Social Media – Ignoring the Possibilities
Editor’s Note: Please join me in welcoming Malcolm De Leo to the ever expanding roster of GreenBook Blog authors! I’ve had the great privilege of working with Mal on the most recent iteration of GRIT and he is one of the most energetic thinkers I’ve ever met; I have a hard time keeping up with him since the great ideas just keep on flowing at full force all the time! Mal is an expert on innovation and in his current role he has turned that experience to the market research space. I think his perspective is fresh and much needed; I’m very much looking forward to working with Mal to share his thoughts with our readers as well!
By Malcolm De Leo
A question? How are you tracking your social media P&L?

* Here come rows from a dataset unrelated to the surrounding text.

Estimated by a model fitted to DFT

Calculations on Ba on Hf's site next to interstitial Na in monoclinic HfO2 with ML-estimated HSE06 yield a binding energy with the Fermi level at mid-gap of 0.72 eV.
With ML-predicted r2SCAN, we obtain for the I_O-V_O pair carrying total charge +3 in Al2O3 (corundum) a migration barrier of 2.86 eV.
With ML-estimated HSE06, we obtain for the B_Si-Cl_i complex in silicon a binding energy (positive if they attract) (between neutral defects) of 1.84 eV.
Calculations on the nearest-neighbour pair of F at a site normally held by C and F occupying one C site in 4H-SiC with surrogate HSE06 yield a binding energy (positive if they attract) (between neutral defects) of 2.36 eV.
With ML-predicted r2SCAN, we obtain for interstitial Co diffusion in GaN (P63mc) (wurtzite, charge +3) a migration barrier of 1.78 eV.
With surrogate r2SCAN, we obtain for Re migration by the interstitial mechanism in ZrO2 (P42/nmc) (tetragonal, charge +3) an activation energy for migration of 2.4 eV.
Calculations on the first-neighbour pair formed by the Br-on-S substitution and substitutional Al on the Zn site in zinc-blende ZnS with ML-predicted HSE06 yield a binding energy (positive if they attract) (Fermi level at mid-gap) of -0.49 eV.
Calculations on the nearest-neighbour pair of Y substituting for Ga and one P atom in place of a host O atom in crystalline InGaZnO4, with Ga and Zn ordered in rows with ML-HSE06 yield a E_B (neutral) of 0 eV.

Do you even have one? Are you wondering what I am talking about? The answer is this: the social media P&L is all about your social media brand awareness. And by social media brand awareness, I am talking about making sure that you have a good understanding about what people are saying about your brand online.
The reality is that social media is becoming impossible to ignore because of two very important reasons:
1. Your market research wears no clothes – People are talking about everything online as we speak. They are also talking about your brand. In addition, people are reading about what they are saying about your brand. And because people are reading it, they are being influenced and you might not even know it. And having a thousands of likes on your Facebook fan page does not cover everything that is being said online. Why? Because when you go to buy a new refrigerator and you want to buy Samsung do you go to the Samsung Facebook Fan Page to find out what people think about refrigerators? No you don’t because your Facebook fan page is a bunch of your core consumers passionately saying how much they love it. There isn’t a ton of objectivity there.
2. The suggestion box is now public – Much in the same vein, consumers are making suggestions and essentially gushing insights every second online. That being said, people still insist on spending hundreds of thousands of dollars trying to figure out the next big thing and most of the time are only talking to their “target consumers”. I get this strategy, but at the same time, isn’t the concept of a target consumer slowly becoming obsolete because everyone is out there in a consumer free-for-all acting like MEO’s because they must be heard…I mean…the suggestion box is now fully public.
So how should you think about this concept? Think about being able to UNDERSTAND some key attributes of your brand. Of course you want to know the following:
1. What is the buzz around my brand?
2. How does my buzz compare to others in the category?
3. What is the overall sentiment for my brand? Do people speak positively or negatively?
4. Can I measure the intensity of that liking for my brand?
5. What are some key things people like or dislike about my brand?
Even with this very basic information one can begin to get a clear picture about what social media says about your brand. And more importantly, you will gain insight from a NEW data source. Many people are spending entirely too much time debating whether or not social media is a decent place to collect data. Stop the debate…it is! But…and it’s a big one…think about how it can work for you. At a minimum, you should be thinking about how it can augment your work. Even if it isn’t your core consumer and even if you think the data is skewed, couldn’t it save you money to study social media before you do a focus group or ethnography?
The point is this: the companies who can identify how to best operationalize social media by bringing concepts like a social media P&L into their work flow will win in the mid-term. Notice I say mid-term; I spend all my day working with very large companies helping them understand and still convincing them about the value of this new BIG DATA set. The reality is adoption is dependent upon the vision of the leaders. And today, many folks spend far too much time worrying about making a mistake rather than paying to conduct a really great experiment.
Start simple. Start with a quarterly look at your brand versus your competitors. You can always go from there. Getting a way to have an overview with social media data will help you decide a few things: 1) it can help you decide whether the data set is merely an augmentation of what you do. 2) you might realize you can save a boatload of money because it is accurate and worthwhile as a new way of doing things that might replace slower and more expensive methods.
Either way, social media is change…and change is my business and business is good.